The IMSAI chassis is 0.075" (13 gauge) aluminum, and formed into a boxed shape. This is serious metal (with an equally serous warp in it). I have multiple bar clamps on it, I would guess at least a couple of hundred pounds of pressure on it. Unfortunately, there is no center screw (at least on my IMSAI), only two on the sides, each 1/4 of the way from the front or back. All that just to say that just leaning on it wouldn't work. I have another heavy transformer (about 20 lbs) that I balanced on top of the installed transformer, and there was no deflection downwards.. that's why I tried the clamps.

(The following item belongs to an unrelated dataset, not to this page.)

First-principles data

HSE06 on r2SCAN geometries run on amorphous mixed oxide of indium, gallium and zinc in the atomic proportions 1:3:2, O atom (bonded to 2 Ga and 1 Zn; 3.39 Å from the defect) at interstitial H (charge -1; as H on metal; nearest metals Zn at 1.8 Å, In at 1.8 Å, Ga at 2.6 Å, Zn at 2.9 Å and Zn at 3.0 Å) (remark: such values missed their lab check; a learned potential made the glass; usually not the lowest form at this charge) finished: C_Q (e²qQ/h) of ¹⁷O = 5.62 MHz
HSE06 on r2SCAN geometries run on low-density amorphous InGaZnO₄ (5.53 g/cm³), O atom (bonded to 4 In; 3.35 Å from the defect) at an O vacancy holding one H (charge -1; as H on metal; the missing O was bonded to 2 In and 1 Zn; nearest metals Zn at 1.7 Å, In at 1.7 Å, In at 2.3 Å, Zn at 3.2 Å and In at 3.3 Å) (remark: such values missed their lab check; a learned potential made the glass; metals trap two of the electrons, and in HSE06 such forms are almost never as stable as charge +1) finished: C_Q (e²qQ/h) of ¹⁷O = -2.06 MHz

monoclinic In₄Se₃S (space group Pm) was studied in MACE-MPA-0+D3(BJ) (machine-learned potential), where its enthalpy of formation equals -0.53 eV/atom.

That pretty much sinces it. It is surely caused by heat difference.
Dwight

Chuck(G)
April 28th, 2010, 06:10 PM
Agreed, Dwight. This is where I'd probably go at the aluminum with a rawhide hammer and a dolly. I think if you want to keep it from happening again, I would recommend that you cut and bore a piece of fairly heavy sheet steel to sandwhich between the PS PCB and transformer and the bottom of the case.

Crawford
April 30th, 2010, 06:01 AM
All,

Thanks for the inputs. For now I think I'll see if the clamp-straightening works - last check showed only a 2MM deflection. I thought of something similar to what Chuck suggested, but heat-treating the chassis in an oven whilst clamped to a plate, and perhaps quenching it. (Honey? what are you cooking? Ummm ... nothing dear!). I'll keep the truss idea in mind for if it recurs.

-Crawford

Dwight Elvey
April 30th, 2010, 07:49 AM
All,

Thanks for the inputs. For now I think I'll see if the clamp-straightening works - last check showed only a 2MM deflection. I thought of something similar to what Chuck suggested, but heat-treating the chassis in an oven whilst clamped to a plate, and perhaps quenching it. (Honey? what are you cooking? Ummm ... nothing dear!). I'll keep the truss idea in mind for if it recurs.

-Crawford

Hi
An alternative to bracing is the opposite. Drill a bunch of holes
under the transformer. This will give the metal a place to releave
the tension from the heat and also improve the cooling of the
transformer.
Another attack would be to place an insulating sheet under the
transformer. I don't like this one as it would decrease cooling
for the transformer.
Dwight

glitch
April 30th, 2010, 08:37 AM
What I've done with tube equipment is to drill out the transformer mounting holes, and place a rubber or plastic grommet in there. You then secure the transformer to the grommet with washers on either side. In my experience, this allows for enough movement of the chassis to prevent deflection. It also decouples the transformer (mechanically) from the chassis, which can reduce microphonic hum in tube stuff, since a transformer under load vibrates.

paul
April 30th, 2010, 02:23 PM
..heat-treating the chassis in an oven...Hmm, you might be very sorry if you did that. The chassis will be full of residual stresses from manufacture of the sheet metal, fabricating the bends, and aging - which might result in a warped mess if given the chance to re-distribute. Best to leave it as-is.

Chuck(G)
April 30th, 2010, 03:40 PM
Got a friend with an English wheel and a flat anvil (lower roller)? He'll make short work of smoothing your chassis out. Otherwise, a rawhide hammer and a dolly will do the trick, but be a bit more difficult to get exactly right. Someone who knows how to wield a planishing hammer can also do the job.